NGPF’s Financial Algebra course abounds with interactive activities and deep-diving lessons! If you’re looking to fit it into an expedited timeline, here’s your guide. Check out these five suggestions for how to tailor the course down.

Suggestion 1: Just the Basics

If you need a significantly shorter option, we recommend focusing on the most immediately useful topics for young people. You can skip units that cover more advanced skills or topics that students won’t need until later in life.

You could skip:

  • Unit 1: Taxes & Fundamentals of Algebra
  • Unit 4: Budgeting & Systems of Inequalities
  • Unit 6: Investing Strategies & Exponential Functions
  • Unit 10: Insurance & Probability

Your resulting sequence would be:

  • Unit 2: Checking & Linear Equations
  • Unit 3: Saving & Systems of Equations
  • Unit 5: Investing & Exponential Functions
  • Unit 7: Types of Credit & Modeling Functions
  • Unit 8: Managing Credit & Fundamentals of Statistics
  • Unit 9: Paying For College & Statistical Analysis – if you know students will learn this content elsewhere, you could skip this unit as well.

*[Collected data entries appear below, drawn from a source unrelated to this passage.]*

First-principles data

Zn2SnGeO6 in R3, no. 146, +2.4% biaxial strain in (0001), no Poisson relaxation by PBE+rVV10L => calculated energy gap 1.71 eV
SnTeO4 in Cmmm by DFT (PBE) => enthalpy of formation -1.19 eV per atom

DFT results

Crystal, Case, Theory, Remark, Electronic contribution to the permittivity along a, ε_∞ (E ∥ b), c-axis electronic dielectric constant
Ti-site-substituted SrTiO3 in the perovskite structure (1 Zr per 4 f.u.), "pseudomorphic (001) film on SrVO3, P4 phase, pseudocubic frame with a ≤ b", DFT-LDA, the same calculation in PBEsol on the r2SCAN+rVV10 structure missed its lab check; for one orientation of the dopants, 5.78, 5.78, 5.38
rutile TiO2 with 1 Mg for Ti and 1 O vacancy in 8 formula units, "lowest arrangement found, (101) film clamped to the lattice of SnO2, space group P1, the ideal rutile cell's axes", PBEsol on r2SCAN+rVV10 geometries, this method missed its lab check; for one orientation of the dopants, 5.67, 5.62, 6.64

Simulation summary

| Formula | Space group | Functional | Energy separation between the two highest valence bands [eV] |
|---|---|---|---|
| SnP4O12 | Pbcn | r2SCAN | 0.00 |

When Hf2W3N5 in R-3m, No. 166 is calculated with LAK (remark: doubtful: it includes the strain energy of another functional's geometry), the formation energy is -0.49 eV per atom.

When ZnAl6SnN8 in Pm, No. 6 is calculated with r2SCAN+D3(BJ) (remark: doubtful: it includes the strain energy of another functional's geometry), the formation energy is -1.30 eV per atom.

When Hf2TiVN4 in P4mm, No. 99 is calculated with LDA (remark: doubtful: it includes the strain energy of another functional's geometry), the formation energy is -1.93 eV per atom.

We ran PBEsol on Zr6BSnSi in P-62m, No. 189 and found that its formation energy is -0.59 eV per atom.

We ran SevenNet-l3i5+D3(BJ) (machine-learned potential) on LiBiCl4 in C2/m, No. 12 and found that its formation energy is -1.37 eV per atom.

We ran r2SCAN on HgZn2O3 in P3m1, No. 156 and found that its formation energy is -1.13 eV per atom.

We ran PBEsol on Cd4BeSe2Te3 in Imm2, No. 44 and found that its formation energy is -0.41 eV per atom.

We ran PET-OMAD-S (machine-learned potential) on In2AlNAs2 in Cm, No. 8 and found that its formation energy is -0.24 eV per atom.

Calculated properties

Crystal & Space group & Method & Result & expt. \\
\hline
zinc-blende AlP & F-43m & AM05 & calculated band gap 1.52 eV & band gap 2.5 eV \\
HfPt3Zr4N2 & Fmmm & MS-B86bl & mean atomic volume 16.7 A^3/atom & - \\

{"formula": "Ca2SiS8O28", "sg": "P21/c", "xc": "r²SCAN", "VB1–VB2 splitting [eV]": 0.00}
{"formula": "RbLiSiF₆", "sg": "P312", "xc": "r²SCAN", "VB1–VB2 splitting [eV]": 0.00}
{"formula": "Cs₂AgCdCl₅", "sg": "Cmc2₁", "xc": "r2SCAN+rVV10", "VB1–VB2 splitting [eV]": 0.00}
{"formula": "Rb₂La₂CeS₆", "sg": "C2/m", "xc": "r2SCAN+rVV10", "VB1–VB2 splitting [eV]": 0.10}
{"formula": "Li4PoO4", "sg": "Cmcm", "xc": "r²SCAN", "VB1–VB2 splitting [eV]": 0.62}
{"formula": "Ag₂Si₂O₅", "sg": "Pbcn", "xc": "r²SCAN", "VB1–VB2 splitting [eV]": 0.00}
{"formula": "bismuth germanate", "sg": "I4̄3d", "xc": "r²SCAN", "VB1–VB2 splitting [eV]": 0.00}
{"formula": "BaAgSb", "sg": "I4₁md", "xc": "r2SCAN+rVV10", "VB1–VB2 splitting [eV]": 0.63}
{"formula": "CsNbSBr₄", "sg": "C2", "xc": "r2SCAN+rVV10", "VB1–VB2 splitting [eV]": 0.02}
{"formula": "C₂₃H₂₂BrN₃O₃", "sg": "P1", "xc": "r2SCAN+rVV10", "VB1–VB2 splitting [eV]": 0.31}
{"formula": "K₂CaMgAs₂", "sg": "P4̄m2", "xc": "r2SCAN+rVV10", "VB1–VB2 splitting [eV]": 0.00}
{"formula": "C₁₁H₁₉Cl₂NO₃RuS₂", "sg": "P1̄", "xc": "r2SCAN+rVV10", "VB1–VB2 splitting [eV]": 0.00}
{"formula": "TlAsTeO6", "sg": "P312", "xc": "r²SCAN", "VB1–VB2 splitting [eV]": 1.13}
{"formula": "Zn₃GeF₈", "sg": "Cm", "xc": "r²SCAN", "VB1–VB2 splitting [eV]": 0.55}
{"formula": "FrYS₂", "sg": "P6₃/mmc", "xc": "r2SCAN+rVV10", "VB1–VB2 splitting [eV]": 0.00}
{"formula": "C₁₇H₁₂N₂O", "sg": "P1̄", "xc": "r2SCAN+rVV10", "VB1–VB2 splitting [eV]": 0.19}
DFT results

Hf4FeSi (1 0 1) surface (space group P4/mcc), 6.1 Å slab / PET-OMat-S (machine-learned potential) / surface energy σ: 1.8 J/m²
KSe (space group P-62m), neutral native K interstitial, cell size N_atoms = 36 / AK13 (remark: doubtful) / net spin magnetic moment per cell: 1 μ_B
BaZn2Al (11-20) surface (space group R3m), 6.5 Å slab / GGA-PBEsol / WF: 3.3 eV
Rb2PdF6 (1 1 1) surface (space group Fm-3m), 4.9 Å slab / r²SCAN / surface energy σ: 0.1 J/m²
ZrNb2MoS8 (space group P3m1), neutral Mo on the S site (site 4 of 8), cell size N_atoms = 36 / r²SCAN+rVV10 (remark: doubtful: a label or description may not fit the structure that was computed) / D(E) averaged from about 0.4 eV below to about 0.4 eV above E_F: 0.339 states/eV per atom / spin polarization P close to the Fermi level: 21.17 % / net spin magnetic moment per cell: 1.611 μ_B / maximum spin magnetic moment on a single atom: 1.861 μ_B
CdSb2 (space group I4122), neutral native Cd interstitial, cell size N_atoms = 24 / HSE / theoretical maximum bandgap in the neighbourhood of the Fermi energy: 0.256 eV / theoretical energy separation between the highest filled and lowest empty states: 0.000 eV
Ti2NiAl (space group I4/mmm), (100) surface, 10.3 Å film / MEAM (force field) / surface energy σ: 2.1 J/m²
Co2NiCuAl4 (space group P4/mmm), neutral Ni on the Cu site, cell size N_atoms = 32 / N12 / D(E) averaged from about 0.4 eV below to about 0.4 eV above E_F: 0.544 states/eV per atom / spin polarization P close to the Fermi level: -3.19 % / net spin magnetic moment per cell: 2.382 μ_B / maximum spin magnetic moment on a single atom: 0.279 μ_B
Sc4AgZn5 (space group P4/mmm), (110) surface, 9.3 Å film / MACE-MPA-0 (machine-learned potential) / surface energy σ: 1.2 J/m²
MgCu9In2 (space group C2/m), neutral B interstitial defect, 36-atom cell, chemical potentials of the pure elements / r²SCAN / formation energy: 1.4 eV
AuZn5 (10-10) surface (space group P-62m), 8.2 Å slab / HSE (remark: doubtful: it includes the strain energy of another functional's geometry) / surface energy σ: 0.9 J/m²
Ba2ZrSnO6 (space group Fm-3m), neutral Li interstitial defect, cell size N_atoms = 40 / rev-vdW-DF2 / theoretical maximum bandgap in the neighbourhood of the Fermi energy: 4.022 eV / theoretical energy separation between the highest filled and lowest empty states: 0.000 eV [experimental value: undoped BaZr0.5Sn0.5O3 (alloy, Pm-3m): band gap 4.2 eV (UV-vis diffuse reflectance at room temperature)]
Ga6PNAs3Sb (space group Pm) / PET-OMat-S (machine-learned potential) / bulk elastic modulus: 64 GPa
Zr4AuC2As (space group P-6m2), Mo incorporated on the Zr sublattice (site 2 of 2), 1 out of 16 / GGA-PBEsol / D(E) averaged from about 0.4 eV below to about 0.4 eV above E_F: 0.548 states/eV per atom
ordered Mo0.75W0.25O3 (space group Cm) / vdW-DF-C09 (remark: doubtful: it includes the strain energy of another functional's geometry) / enthalpy of mixing ΔH_mix from the P21/m end members MoO3 and WO3: 1.391 meV per atom
AuPS2 (space group Pm), two-dimensional crystal, thickness of 2 layers / HSE06+D3 (remark: doubtful) / conduction band minimum below the vacuum level: 3.7 eV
Calculated properties

## Cs6AgBr5 (C2/m)
r2SCAN+rVV10 shifted to the HSE06 gap results
direct absorption edge (α = 1 μm⁻¹): 3.14 eV
calculated absorption threshold measured from the band-gap energy: 0.03 eV
direct absorption edge (α = 10 μm⁻¹): 3.23 eV
direct optical absorption coefficient α at λ = 589 nm: 0.00 per μm
photovoltaic efficiency limit of a 0.5 μm film from direct optical transitions: 3.1 %

## Rb$_{3}$BeF$_{5}$ (I4/mcm)
r2SCAN shifted to the HSE06 gap results
direct absorption edge (α = 1 μm⁻¹): 8.39 eV
calculated absorption threshold measured from the band-gap energy: 0.19 eV
direct absorption edge (α = 10 μm⁻¹): 10.10 eV
direct optical absorption coefficient α at λ = 589 nm: 0.00 per μm
photovoltaic efficiency limit of a 0.5 μm film from direct optical transitions: 0.0 %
First-principles data

Calculations on AgIn5Li2 (space group #139) with DFT-PBEsol yield a density of states within about 0.4 eV of the Fermi level of 0.344 states/eV per atom, a highest zone-centre vibration of the computed cell of 271.9 cm⁻¹ and an energy of mixing from LiAg3 and LiIn3 in the Pm-3m structure of -2.205 meV/atom.
Calculations on ordered Hf0.5Zr0.5N (space group #187) with revPBE yield a density of states within about 0.4 eV of the Fermi level of 0.248 states/eV per atom.
With DFT (r2SCAN), we obtain for TaWC (space group P3m1) a density of states within about 0.4 eV of the Fermi level of 0.335 states/eV per atom.
Calculations on a Cr atom occupying a vanadium lattice site (site 2 of 2) in N5Nb2TaV2 (space group #156) (x_Cr = 25%) with DFT (r2SCAN) (remark: doubtful: the average over energy may be far from the value at the Fermi level itself, and can even change the other way) yield a density of states within about 0.4 eV of the Fermi level of 0.229 states/eV per atom.
As measured, Ni0.5Pt0.5 (alloy, Fm-3m) has an ordered moment of 0.28 μB (for Ni, magnetic diffuse neutron scattering). With AM05, we obtain for L10 NiPt a density of states within about 0.4 eV of the Fermi level of 1.544 states/eV per atom, a spin polarisation near the Fermi level of -42.13 % and a largest spin moment on one atom of 0.726 μB.
With PW91, we obtain for the neutral In vacancy in ordered In0.5Ga0.5Te (space group #166) (periodic cell with 28 atoms) (remark: doubtful) a density of states within about 0.4 eV of the Fermi level of 0.330 states/eV per atom.
Calculations on a Ga atom occupying a Si lattice site in AlSiSr (space group #187) (site fraction 1/8) with DFT (r2SCAN) yield a density of states within about 0.4 eV of the Fermi level of 0.352 states/eV per atom.
Calculations on Ge (space group Ia-3) with DFT-PBEsol yield a density of states within about 0.4 eV of the Fermi level of 0.246 states/eV per atom.
With TPSS, we obtain for C3NbV3W2 (space group #146) a density of states within about 0.4 eV of the Fermi level of 0.479 states/eV per atom and an energy of mixing from NbVC and WVC in the P3m1 structure of -8.020 meV/atom.
With DFT (r2SCAN), we obtain for Ba5Sn3 (space group #69) a density of states within about 0.4 eV of the Fermi level of 0.460 states/eV per atom.
With DFT-PBE, we obtain for an Al atom occupying a Si lattice site (site 3 of 8) in Hf3Pd2Si8Zr3 (space group #6) (x_Al = 6.25%) a density of states within about 0.4 eV of the Fermi level of 0.402 states/eV per atom.
With rev-vdW-DF2, we obtain for a Sb atom occupying a S lattice site (next to 3 W) in S4TaW (space group #187) (x_Sb = 25%) a density of states within about 0.4 eV of the Fermi level of 0.631 states/eV per atom.
Calculations on shandite-type Ni3Sn2S2 (space group R-3m) with DFT-PBE (remark: doubtful) yield a density of states within about 0.4 eV of the Fermi level of 0.473 states/eV per atom.
With revPBE, we obtain for CoSi2 (space group #166) (at a (111) biaxial strain of -2.25%) a density of states within about 0.4 eV of the Fermi level of 0.349 states/eV per atom.
With DFT-PBEsol, we obtain for Pd3PtRu2Si3 (space group #38) a density of states within about 0.4 eV of the Fermi level of 0.597 states/eV per atom.
Calculations on CoNiSi4 (space group #123) (at a (001) biaxial strain of -2%) with PW91 yield a density of states within about 0.4 eV of the Fermi level of 0.185 states/eV per atom.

CoPtNi6 (space group P-6m2) was studied in PBEsol+DMFT, where its largest lasting magnetic moment of any d shell in the paramagnetic regime equals 1.554 μB, its largest instantaneous d-shell moment m_inst equals 1.866 μB and its quasi-particle mass in units of the bare band mass equals 2.666.
Within PBEsol+DMFT, BaMoSe3 (space group P63/mmc) (under 1 GPa) is found to have a largest lasting magnetic moment of any d shell in the paramagnetic regime of 1.268 μB, a largest instantaneous d-shell moment m_inst of 2.102 μB and a quasi-particle mass in units of the bare band mass of 2.767.
Co5PdNi2 (space group R3m) was studied in PBEsol+DMFT, where its largest lasting magnetic moment of any d shell in the paramagnetic regime equals 1.011 μB, its largest instantaneous d-shell moment m_inst equals 1.691 μB and its quasi-particle mass in units of the bare band mass equals 2.328.
LiVOsSn (space group F-43m) (same cell size and shape as LiNbOsSn) was studied in PBEsol+DMFT, where its largest lasting magnetic moment of any d shell in the paramagnetic regime equals 0.129 μB and its largest instantaneous d-shell moment m_inst equals 1.881 μB.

Calculated properties

When FeSr2O3Cl (No. 129) is calculated with PBEsol, the unit-cell parameter a is 3.879 angstrom, the c-axis lattice parameter is 14.29 angstrom, the density is 4.859 g cm⁻³, the average nearest-neighbor distance is 2.243 angstrom, the minimum distance from Fe to its nearest neighbors is 1.905 angstrom and the distance from iron to the furthest atom in its first coordination sphere is 1.963 angstrom. Experimentally, it has a = 3.92, c = 14.297 Å.

We ran PBE on BiNiLu (No. 216) (lattice parameters set to LuNiSb values) and found that its B0 is 112 GPa.

When GaSbSe2Te (No. 160) is calculated with PBEsol+D3, the lowest zone-center optical phonon frequency (negative if imaginary) is 62.75 cm^-1.

We ran PBE on InCaRbP2 (No. 115) (-2.4% biaxial strain parallel to (001)) and found that its volume is 34.1 Å3/atom.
Task: estimate the GGA-PBEsol result for Ge3N4 (P31c) (-1% biaxial strain in the (0001) plane).
Answer: V/N 12.3 A^3/atom

Task: estimate the GGA-PBEsol result for Ba2Si (Fm-3m) (-1.5% biaxial strain in the (001) plane).
Answer: V/N 39.1 A^3/atom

Computed values

ordered Zn0.5Hg0.5Pb4Se4Te in Amm2, #38 was studied in PET-OMAD-S (machine-learned potential) (remark: doubtful: the cell and its end members may not have kept one structure), where its energy of mixing ΔE_mix (reference states: HgPb4Se4Te and ZnPb4Se4Te, both in space group I4mm) equals 0.184 meV atom⁻¹.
Simulation summary

Crystal & Space group & System & Theory & Remark & Result \\
\hline
monoclinic PbPtI$_6$ & C2/c & - & r²SCAN+rVV10 & - & ρ 6.43 g/cm³; energy above the convex hull of competing phases 18 meV per atom; cohesive energy of the solid 2.60 eV atom⁻¹ \\
monoclinic Sc$_2$Mo$_3$O$_{12}$ (scandium molybdate) & C2/c & - & r²SCAN & - & total magnetic moment per atom 0.00 μ_B/atom \\
tetragonal Co$_2$NiSi & I$\bar{4}$m2 & - & r²SCAN & - & total magnetic moment per atom 0.68 μ_B/atom \\
orthorhombic Li$_3$Mg$_6$TiTaO$_{12}$ & F222 & - & r²SCAN & - & atomic volume 9.6 Å³ per atom \\
hexagonal FeCoAs & P$\bar{6}$2m & compare: mixture & LDA against the same mixture relaxed again & - & formation energy with respect to competing phases (LDA) -48 meV per atom \\
Na3LiSi3B9 & R-3m & - & HSE06 & - & theoretical band gap 1.90 eV \\
triclinic Zn$_{10}$Ti$_{19}$O$_{48}$ & P1 & - & HSE06 & - & theoretical smallest direct band-gap energy E$_g$,dir 4.58 eV; ρ 4.40 g/cm³; energy above the convex hull of competing phases 27 meV per atom \\
MgCdTe2 & P-4m2 & (112) surface & RPBE & relaxed again to a volume 8% larger than its try's & RPBE-calculated hydrogen adsorption energy ΔE_H* 1.63 eV \\
tetragonal ZrCu$_2$Si$_2$ & I4/mmm & interstitial H atom ($\mathrm{H_{i}}$) & r²SCAN & - & interstitial hydrogen binding energy -1.57 eV; volume occupied by a single inserted H atom 4.4 Å3; change in total magnetization of the cell upon insertion of one H atom 0.00 Bohr magnetons \\
InAl3Sb4 & Pmc21 & - & HSE06 & - & theoretical smallest direct band-gap energy E$_g$,dir 1.28 eV \\
La2Ce3N6 & C2/m & - & r²SCAN & - & ρ 6.38 g/cm³; energy above the convex hull of competing phases 75 meV per atom; cohesive energy of the solid 5.89 eV atom⁻¹ \\
tetragonal CsPr$_3$Ru$_6$Ir$_2$Si$_6$Sb$_2$ & P$\bar{4}$m2 & - & r²SCAN & - & Wulff-averaged surface energy 0.68 J m⁻²; surface area fraction of the dominant form on the equilibrium crystal shape 72 %; Wulff shape flatness 5.26; elongation of the Wulff shape 1; sphericity Ψ of the equilibrium particle shape 0.61; ΔE$_f$ (5 nm particle) -0.652 eV atom⁻¹ \\
hexagonal Pt$_3$Ag$_3$Ga & P$\bar{6}$m2 & - & r²SCAN & - & total magnetic moment per atom 0.00 μ_B/atom \\
Mn3FeSi4 & R3 & - & r²SCAN & - & atomic volume 11.6 Å³ per atom \\
monoclinic Cu$_2$HfI$_6$ & P2$_1$/c & - & r²SCAN+D4 & - & modulus of elasticity in shear 7 GPa; Young's modulus of elasticity 17 GPa \\
hexagonal AcGe$_2$ & P6/mmm & - & r²SCAN & - & modulus of elasticity in shear 14 GPa; Young's modulus of elasticity 39 GPa \\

Suggestion 2: A little less math

Make a few units personal-finance-only if you’re looking to go a little lighter on the math.

You could skip the math lessons for the following units. This would narrow the course focus by cutting out math content that is not typically included in Algebra 1.

  • Unit 1: Taxes & Fundamentals of Algebra – the math for this unit is likely familiar to students, as it is typically covered in middle school.
  • Unit 4: Budgeting & Systems of Inequalities – the math for this unit is linear equalities, which may not need to be highlighted for some courses.
  • Unit 9: Paying For College & Statistical Analysis – the math for this unit focuses on statistics, which is not always covered in an algebra course.
  • Unit 10: Insurance & Probability – the math for this unit focuses on probability, which is not always covered in an algebra course.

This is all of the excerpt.